Controlling and managing violence is an integral aspect of modern governance. While the state is an important actor involved in managing violence and order within modern democracies, it is clearly not the only actor interested in violence. Non-state actors like extremist groups, political parties and activists, and global institutions and discourses like human rights and the rule of law are equally involved in regulating and interpreting violence. In order to better understand how governance and violence are linked in postcolonial societies like India, this course investigates how state and non-state actors influence and shape state responses to disorder, the role of affect and passion in the management of hate, and the everyday forms of legality and illegality that bypass, challenge and reinforce law and order in modern democracies. By focusing on legal, affective, and cultural dynamics of violence and disorder, this course will compliment electives in the MPG program that equip students to rethink the relationship between law, violence and the state.

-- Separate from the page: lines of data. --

r2SCAN meta-GGA run on In3AlAs4 (space group P-4m2), Zn substituting for In (site 1 of 2), 1 in 12 finished: lattice constant a = 4.201 Å, lattice constant c = 12.02 Å, mean distance from the doped site to its 4 nearest neighbours = 2.466 Å, change in volume per atom = -1.570 %
r2SCAN meta-GGA run on Rb2CuCl2Br2 (space group Cmce) finished: lattice constant a = 16.41 Å, lattice constant b = 7.223 Å, lattice constant c = 7.221 Å, density = 3.611 g/cm³, mean distance to the nearest neighbour = 2.656 Å, shortest distance between two atoms = 2.258 Å [experiment: a = 16.256, b = 7.254, c = 7.261 Å (295 K, neutron powder diffraction, on the paper's own axes)]
DFT (PBEsol) run on CuCr2Se4 (space group I4_1/amd), Ga on the Cu site, substitution level 1/4 finished: lattice constant a = 7.283 Å, lattice constant c = 10.29 Å, mean distance from the doped site to its 4 nearest neighbours = 2.421 Å, change in volume per atom = 2.199 %
r2SCAN meta-GGA run on NiSn2 (space group Fm-3m) finished: lattice constant a = 6.231 Å, density = 8.130 g/cm³, mean distance to the nearest neighbour = 2.698 Å, mean distance from Sn to its 4 nearest neighbours = 2.698 Å
DFT (PBEsol) run on AgIn4 (space group I4/m) finished: lattice constant a = 6.899 Å, lattice constant c = 4.886 Å, density = 8.099 g/cm³, mean distance to the nearest neighbour = 2.985 Å, shortest distance between two atoms = 2.985 Å
r2SCAN meta-GGA run on MnIr2Co (space group P4/mmm) (remark: doubtful) finished: lattice constant a = 3.869 Å, lattice constant c = 3.553 Å
DFT (PBEsol) run on Cs4Fe4TeI15 (space group P1) (remark: not the ground state) finished: lattice constant a = 7.252 Å, lattice constant b = 8.124 Å, lattice constant c = 18.01 Å
r2SCAN meta-GGA run on Ti3Ge2 (space group P4/mbm) finished: lattice constant a = 6.770 Å, lattice constant c = 3.497 Å, density = 5.986 g/cm³, mean distance to the nearest neighbour = 2.580 Å, shortest distance between two atoms = 2.550 Å
r2SCAN meta-GGA run on VPd3 (space group P6_3/mmc) finished: lattice constant a = 5.473 Å, lattice constant c = 4.458 Å
r2SCAN+rVV10 run on Ti2MnSe6 (space group C2/m) finished: lattice constant a = 13.56 Å, lattice constant b = 3.544 Å, lattice constant c = 8.640 Å
r2SCAN meta-GGA run on Zr3PdNi3As4 (space group Pm) finished: lattice constant a = 6.512 Å, lattice constant b = 3.856 Å, lattice constant c = 7.273 Å
r2SCAN meta-GGA run on TiSi6C7 (space group Imm2), B on the C site (site 2 of 4), doped with 14.3% boron finished: lattice constant a = 3.091 Å, lattice constant b = 22.14 Å, lattice constant c = 4.526 Å, mean distance from the doped site to its 4 nearest neighbours = 2.021 Å, change in volume per atom = 3.258 %
r2SCAN meta-GGA run on hardystonite (Ca2ZnSi2O7), Al on the Zn site, substitution level 1/4 finished: lattice constant a = 7.807 Å, lattice constant c = 5.004 Å, mean distance from the doped site to its 4 nearest neighbours = 1.759 Å, change in volume per atom = -0.313 %
r2SCAN meta-GGA run on Ti8C3N4 (space group C2/m), Si on the C site (site 2 of 2), substitution level 1/6 finished: lattice constant a = 8.634 Å, lattice constant b = 8.657 Å, lattice constant c = 6.107 Å, mean distance from the doped site to its 6 nearest neighbours = 2.300 Å, change in volume per atom = 4.219 %
r2SCAN meta-GGA run on In5Al3As8 (space group Cm) finished: lattice constant a = 27.54 Å, lattice constant b = 4.200 Å, lattice constant c = 7.278 Å
r2SCAN meta-GGA run on Ti3NbGe5Si3 (space group P2), Bi on the Ge site (next to 4 Ge, 1 Nb, 5 Si and 4 Ti), substitution level 1/15 finished: lattice constant a = 4.980 Å, lattice constant b = 8.579 Å, lattice constant c = 5.035 Å, mean distance from the doped site to its 14 nearest neighbours = 2.984 Å, change in volume per atom = 2.312 %
r2SCAN meta-GGA run on Pb5Se2Te3 (space group C2/m), Li substituting for Pb (next to 6 Se), 1 in 15 finished: lattice constant a = 7.771 Å, lattice constant b = 4.478 Å, lattice constant c = 18.54 Å, mean distance from the doped site to its 6 nearest neighbours = 3.035 Å, change in volume per atom = -2.067 %
r2SCAN meta-GGA run on Y3ZnAl2 (space group P-3m1) finished: lattice constant a = 5.080 Å, lattice constant c = 12.44 Å, density = 4.612 g/cm³, mean distance to the nearest neighbour = 3.090 Å, shortest distance between two atoms = 3.084 Å
r2SCAN meta-GGA run on Sr2ScBiO6 (space group P2_1/c), Ba on the Sr site, substitution level 1/8 finished: lattice constant a = 5.812 Å, lattice constant b = 5.835 Å, lattice constant c = 10.07 Å, mean distance from the doped site to its 8 nearest neighbours = 2.805 Å, change in volume per atom = 0.948 %
r2SCAN meta-GGA run on Ta (space group Im-3m) finished: lattice constant a = 3.305 Å [experiment: a = 3.306 Å (bcc, 293 K)]
HSE06 hybrid DFT run on scheelite-type BaMoO4 (space group I4_1/a), Ti on the Mo site, substitution level 1/4 finished: lattice constant a = 5.643 Å, lattice constant c = 12.84 Å, mean distance from the doped site to its 4 nearest neighbours = 1.830 Å, change in volume per atom = 0.977 %
r2SCAN+D3(BJ) run on WMoSe3Te (space group P-3m1), As on the Se site (site 1 of 3), substitution level 1/24 finished: lattice constant a = 3.364 Å, lattice constant c = 26.42 Å, mean distance from the doped site to its 3 nearest neighbours = 2.520 Å, change in volume per atom = -0.464 %
r2SCAN+D3(BJ) run on AsS (space group P212121) finished: lattice constant a = 5.507 Å, lattice constant b = 8.376 Å, lattice constant c = 9.616 Å
r2SCAN meta-GGA run on La4N2O (space group R-3m) finished: lattice constant a = 3.671 Å, lattice constant c = 38.38 Å, density = 6.668 g/cm³, mean distance to the nearest neighbour = 2.567 Å, shortest distance between two atoms = 2.538 Å
r2SCAN meta-GGA run on Ti4GaC3 MAX phase, N on the C site (site 2 of 2), doped with 16.7% nitrogen finished: lattice constant a = 3.071 Å, lattice constant c = 23.08 Å, mean distance from the doped site to its 6 nearest neighbours = 2.134 Å, change in volume per atom = -1.060 %
r2SCAN meta-GGA run on B20 RuGe (space group P213), Ag substituting for Ru, 1 in 16 finished: lattice constant a = 4.871 Å, mean distance from the doped site to its 13 nearest neighbours = 2.822 Å, change in volume per atom = 1.056 %
r2SCAN meta-GGA run on Ac2MnNiO6 (space group C2/m) finished: lattice constant a = 9.600 Å, lattice constant b = 5.539 Å, lattice constant c = 5.552 Å
r2SCAN meta-GGA run on NaC2O2 (space group P2_1/c) finished: lattice constant a = 3.473 Å, lattice constant b = 6.792 Å, lattice constant c = 10.27 Å [experiment: a = 3.493, b = 6.815, c = 10.352 Å (295 K, X-ray powder diffraction, on the paper's own axes)]
r2SCAN meta-GGA run on MnNi5 (space group Fmmm) (remark: doubtful) finished: lattice constant a = 5.006 Å, lattice constant b = 5.007 Å, lattice constant c = 20.90 Å
HSE06 hybrid DFT run on RbSr2O6I (space group R-3) finished: lattice constant a = 6.298 Å, lattice constant c = 14.54 Å
DFT (PBEsol) run on ZnBi2F12, sheet finished: lattice constant a = 5.209 Å, lattice constant b = 5.553 Å, height between the outermost atoms = 7.625 Å
rVV10 run on WCl3Br (space group C2/m), Se substituting for Br, 1 in 6 finished: lattice constant a = 11.95 Å, lattice constant b = 6.699 Å, lattice constant c = 8.040 Å, mean distance from the doped site to its 2 nearest neighbours = 2.554 Å, change in volume per atom = -0.820 %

Many believe that violence impedes and interrupts governance in India. Public policy is often designed to counter disorder, keep it out of sight, and the rule of law is imagined as an ideal response to violence. Such assumptions are embedded in policy documents, legal judgments, the mainstream media, and civil society responses. This course uses anthropological perspectives to examine law, violence and the everyday state in South Asia. It examines the problem of law and order from the perspective of state and non-state actors, perpetrators and survivors of violence, and lawmakers and lawbreakers. Using an ethnographic perspective on the law and order in India, this course challenges legalistic, normative and technical responses to questions of violence and disorder.